Is It Curtains For The First Step Act?

Estimated reading time: 3 minutes

Back in February, the House of Representatives, by a 360-59 margin, passed H.R. 5628, the “First Step” Act – an acronym for the “Formerly Incarcerated Re-enter Society Transformed Safely Transitioning Every Person Act.” With bipartisan co-sponsors, Reps. Doug Collins (R-GA) and Hakeem Jeffries (D-NY), the bill had cleared the House Judiciary Committee by a 25-5 vote.

Six months later, however, the bill has not advanced in the Senate as the 115th Congress nears its end. Here’s where things seem to stand at this moment.

Unlike the criminal law reform bill that floundered in Congress during President Obama’s final year in office, which proposed to revise sentencing laws by downgrading penalties for many non-violent crimes, the more limited First Step Act deals mainly with reshaping federal prisons to equip them to aid inmates better prepare themselves to re-enter society.
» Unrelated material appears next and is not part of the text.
Surrogate-model predictions for materials that may not exist (not first-principles results)

We ran ML-r2SCAN on amorphous S50Hf44Ba6 oxynitride with 28% N (remark: a learned potential made the glass) and found that its total dielectric constant (electronic + ionic) is 12.3. When amorphous Li31Al28P26Si15 oxide is calculated with ML-r2SCAN (remark: a learned potential made the glass), the total dielectric constant (electronic + ionic) is 5.84. When SiKBaON glass (25.4 at.% Si, 11.2 at.% K, 6.4 at.% Ba, 45.6 at.% O and 11.4 at.% N) is calculated with ML-r2SCAN (remark: a learned potential made the glass), the total dielectric constant (electronic + ionic) is 8.2. We ran ML-r2SCAN on Te-S-Ge-As glass (26 at.% S, 25 at.% Ge and 4 at.% As, balance Te) (remark: a learned potential made the glass) and found that its total dielectric constant (electronic + ionic) is 16.1. We ran ML-r2SCAN on amorphous Ta83Nb17 oxide (remark: a learned potential made the glass) and found that its total dielectric constant (electronic + ionic) is 20.2. We ran ML-r2SCAN on hafnium titanium aluminum oxide glass (Hf0.79Ti0.12Al0.09O1.955) (remark: a learned potential made the glass) and found that its total dielectric constant (electronic + ionic) is 19.2. When amorphous Ta62Al21Mo17 oxynitride with 36% N is calculated with ML-r2SCAN (remark: a learned potential made the glass), the total dielectric constant (electronic + ionic) is 20.4. We ran ML-r2SCAN on Se-Te-Ge glass (32 at.% Te and 13 at.% Ge, balance Se) (remark: a learned potential made the glass) and found that its total dielectric constant (electronic + ionic) is 15.3. When SiAlZrON glass (23.9 at.% Si, 9.2 at.% Al, 6.8 at.% Zr, 30.1 at.% O and 30.1 at.% N) is calculated with ML-r2SCAN (remark: a learned potential made the glass), the total dielectric constant (electronic + ionic) is 10.1. We ran ML-r2SCAN on tantalum lanthanum bismuth oxide glass (La/(Ta+La+Bi) = 0.35, Bi/(Ta+La+Bi) = 0.11) (remark: a learned potential made the glass) and found that its total dielectric constant (electronic + ionic) is 21.5. When WScBiON glass (22.5 at.% W, 4.7 at.% Sc, 2.4 at.% Bi, 54.9 at.% O and 15.5 at.% N) is calculated with ML-r2SCAN (remark: a learned potential made the glass), the total dielectric constant (electronic + ionic) is 15.1. We ran ML-r2SCAN on amorphous Nb58Mo29Si13 oxynitride with 6% N (remark: a learned potential made the glass) and found that its total dielectric constant (electronic + ionic) is 17.2. We ran ML-r2SCAN on amorphous Se55Zr30Ba10In5 oxide (remark: a learned potential made the glass) and found that its total dielectric constant (electronic + ionic) is 11.8. We ran ML-r2SCAN on amorphous Nb73Hf24Co3 oxynitride with 36% N (remark: a learned potential made the glass) and found that its total dielectric constant (electronic + ionic) is 28.0. When amorphous Al51Y17Mg17Hf15 oxide is calculated with ML-r2SCAN (remark: a learned potential made the glass), the total dielectric constant (electronic + ionic) is 12.3. When Se-Si-Ge glass (14 at.% Si and 3 at.% Ge, balance Se) is calculated with ML-r2SCAN (remark: a learned potential made the glass), the total dielectric constant (electronic + ionic) is 6.94. When bismuth lead calcium oxide glass (Pb/(Bi+Pb+Ca) = 0.23, Ca/(Bi+Pb+Ca) = 0.22) is calculated with ML-r2SCAN (remark: a learned potential made the glass), the total dielectric constant (electronic + ionic) is 19.3. We ran ML-r2SCAN on amorphous Hf43Si33Al24 oxide (remark: a learned potential made the glass) and found that its total dielectric constant (electronic + ionic) is 10.2. When aluminum magnesium oxide glass (Al0.82Mg0.18O1.41) is calculated with ML-r2SCAN (remark: a learned potential made the glass), the total dielectric constant (electronic + ionic) is 8.6. When aluminum titanium scandium silicon oxide glass (Ti/(Al+Ti+Sc+Si) = 0.12, Sc/(Al+Ti+Sc+Si) = 0.11, Si/(Al+Ti+Sc+Si) = 0.06) is calculated with ML-r2SCAN (remark: a learned potential made the glass), the total dielectric constant (electronic + ionic) is 10.8. When ITZO glass (Zn:In:Sn = 42:37:21) is calculated with ML-r2SCAN (remark: a learned potential made the glass), the total dielectric constant (electronic + ionic) is 15.1. We ran ML-r2SCAN on amorphous Al47Sr24Cu16Ge13 oxide (remark: a learned potential made the glass) and found that its total dielectric constant (electronic + ionic) is 9.8. When amorphous Ga39Sn33In28 oxide is calculated with ML-r2SCAN (remark: a learned potential made the glass), the total dielectric constant (electronic + ionic) is 14.1. We ran ML-r2SCAN on SiZrBON glass (15.9 at.% Si, 13.3 at.% Zr, 8.7 at.% B, 43.5 at.% O and 18.6 at.% N) (remark: a learned potential made the glass) and found that its total dielectric constant (electronic + ionic) is 10.8.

The sentencing changes in the 2016 bill drew the most fire from opponents led by then-Sen. Jeff Sessions (R-AL), who now runs the Department of Justice (DOJ). He blocked the broader bill by claiming sentencing changes could put thousands of dangerous drug criminals back on the streets.

So, you might think a less ambitious bill like the First Step Act would do better. But many of its opponents among Democrats (who cast all but two of the House votes against it) base much of their opposition on the fact that it doesn’t include the sentencing reforms they want. About a hundred civil rights and prison reform groups oppose it for lacking sentencing law changes. In contrast, others are torn over losing modest, achievable gains because farther-reaching changes aren’t included. The bill is called the “First Step” for a reason.

The First Step Act would direct the DOJ to improve its system for assessing the risk and rehabilitation needs of all federal inmates on intake. It would also determine (and periodically review) what anti-recidivism programs would help eventual re-entry into society. Funds would be authorized for five years to get the new system running.

Inmates who successfully participate in anti-recidivism programs could earn substantial “good time” credit for earlier release and other privileges, including transfer to prisons closer to their homes or even home confinement. The bill includes assorted other reforms on inmate conditions.

More complications: Senate Judiciary Chairman Charles Grassley (R-IA) backs sentencing changes and isn’t rushing to advance the First Step Act. Senate Majority Leader Mitch McConnell (R-KY) prioritizes numerous other bills in the limited time left in this Congress.

In mid-July, a DOJ memo signaled the agency had newly discovered problems with the House-passed bill, saying it would “erode… long-established truth-in-sentencing principles,” pose “impossible” administrative burdens, and reduce sentences of “thousands of violent felons,” while endangering the public and law enforcers.

President Trump, who had earlier said he’d probably sign the House bill (his son-in-law Jared Kushner is a backer), then met with DOJ’s Sessions and emerged voicing distaste for letting drug dealers gain earlier release, and said he’d agree to delay Senate action until after the mid-term election.

There’s no telling what a lame-duck Congress might look like, much less the new Congress coming in January. Still, it seems clear that without a breakthrough agreement between the parties or highly unusual significant off-year gains for the Senate “in” party, the First Step Act’s thin chances are fading by the minute.